The subject of attire always arises during her presentation skills classes. “I ask participants to describe three adjectives on how they want to come across. If they say they want to look successful, but they are wearing shoddy shoes, their credibility goes down – particularly if it’s someone who is a financial planner and is expecting clients to trust him or her with money.”
It gets more difficult to address proper dress, Chambers says, when she’s dealing with a whole company. “And they don’t have a written dress code,” she says. “Or they do and it’s very vague, like ‘All employees are expected to dress in a professional manner.’ If you look at the Halekulani hotel, for example, it has a very specific dress code, with everything spelled out, including the length of nails and what jewelry is appropriate. If an employee isn’t within these clearly defined boundaries, it’s easier for a supervisor to say, ‘You’re not in code.’ ”
Here’s where I was expecting Chambers to start railing against employees and exposed belly buttons. But, no, she
puts the blame squarely on a company’s leadership.
“Boobs, butts, bellies, it’s clearly an HR issue. Does the employee need a conversation? Or hold a group meeting, and put it on yourself as the leader. ‘I’m raising the bar. From now on you can expect me to be more in line with what’s compliant.’ You have to demonstrate that this is important. If not, you are sabotaging your success in other areas.”

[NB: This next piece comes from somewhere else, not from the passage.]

Task: estimate the r²SCAN result for the (101) face of scheelite strontium tungstate in I41/a, no. 88 (Sr-terminated, with O beneath).
Answer: surface energy per unit area 0.66 J/m²

Task: estimate the HSE06 result for interstitial Se in YSbSe3 in P21/m (remark: further charges may be stable).
Answer: (0/2-) thermodynamic transition level above the valence band edge 0.81 eV and (0/2-) thermodynamic transition level below the conduction band edge 0.53 eV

“A dress code is about a company’s shared vision and how it conveys that to the world.”
— Pam Chambers , professional speaker and presentation coach
A dress code is about a company’s shared vision and how it conveys that to the world, Chambers says. “If one or two people or a dozen in a company of 60 are not demonstrating that vision, a company may call me to do a workshop. I tell them, I’m not talking to the employees – I’m talking to you. I don’t do workshops that are solely about workplace attire. I would rather talk to the leaders about how they can walk the walk. Basketball coaches have zero hesitation to say, ‘Thomas, tuck in your shirt.’ But in business, people who should be leaders will look the other way because they are afraid of hurting someone’s feelings or being too manini. Then two or three days later, someone else is breaking the rules. Either have a dress code and enforce it, or don’t.”

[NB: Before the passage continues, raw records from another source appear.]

Ba3Mg6Cu2AgIn3 (space group Fmm2) | PET-OMAD-S (machine-learned potential) (remark: doubtful: it relaxed to a cell whose proportions differ from the given one's by over 8%) | shear modulus (Hill average): 6.54 GPa | Young's modulus (Hill average): 18.49 GPa | highest zone-centre vibration of the computed cell: 212.1 cm⁻¹ | energy of mixing from BaMg2AgIn and BaMg2CuIn in the I4mm structure: -0.037 meV/atom | Poisson's ratio (Hill average): 0.414 | longitudinal speed of sound in a polycrystal: 3.066 km/s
{"compound": "beta-NbH", "system": "(110) face, top layer a half-occupied layer of Nb, then NbH₂", "method": "r2SCAN meta-GGA", "electron work function [eV]": 4.07}
{"compound": "tetragonal Fe₃Co", "space_group": "I4/mmm", "system": "(101) face, top layer Fe, then Fe, Fe, Fe and Co", "method": "r2SCAN meta-GGA", "electron work function [eV]": 4.03}
{"compound": "rhombohedral CuGaTe₂", "space_group": "R3m", "system": "(0001) face, top layer Te, then Ga", "method": "r²SCAN+rVV10", "electron work function [eV]": 4.28}
{"compound": "tetragonal YCoNiSi₂", "space_group": "I4̄m2", "system": "(101) face, top layer Y, then Co", "method": "r2SCAN meta-GGA", "electron work function [eV]": 2.47}
{"compound": "orthorhombic Ta₂Ge", "space_group": "Pnma", "system": "(210) face, top layer Ge, then Ta", "method": "r2SCAN meta-GGA", "electron work function [eV]": 4.46}
{"compound": "tetragonal Mn₂FeAl₃", "space_group": "P4/mmm", "system": "(100) face, top layer a half-occupied layer of Mn₂Fe, then 3 Al", "method": "r2SCAN meta-GGA", "electron work function [eV]": 4.15}
{"compound": "orthorhombic VCrB₃", "space_group": "Cmcm", "system": "(001) face, top layer VCrB₃, then VCrB₃", "method": "r2SCAN meta-GGA", "electron work function [eV]": 5.12}
{"compound": "tetragonal LaCuSb₂", "space_group": "P4/nmm", "system": "(100) face, top layer LaCuSb₂, then LaCuSb₂", "method": "r²SCAN+rVV10", "electron work function [eV]": 3.81}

In terms of letting it all hang out while working from home, you might want to step away from the yoga pants. In a study from Northwestern University’s Kellogg School of Management, subjects given a white lab coat to wear performed significantly better on a cognitive test than those who were wearing normal street clothes. They simply took themselves more seriously.
Chambers points out that your day starts when you’re ready to face the world, whether it’s a FedEx guy at the door or a client who spontaneously requests a Skype face to face. “Mary Kay Ash, who founded the Mary Kay makeup company in 1963, would tell her sales force that, before they started their morning calls to make appointments, they had to be fully dressed, with hair and makeup done, so that they could make good phone calls,” says Chambers.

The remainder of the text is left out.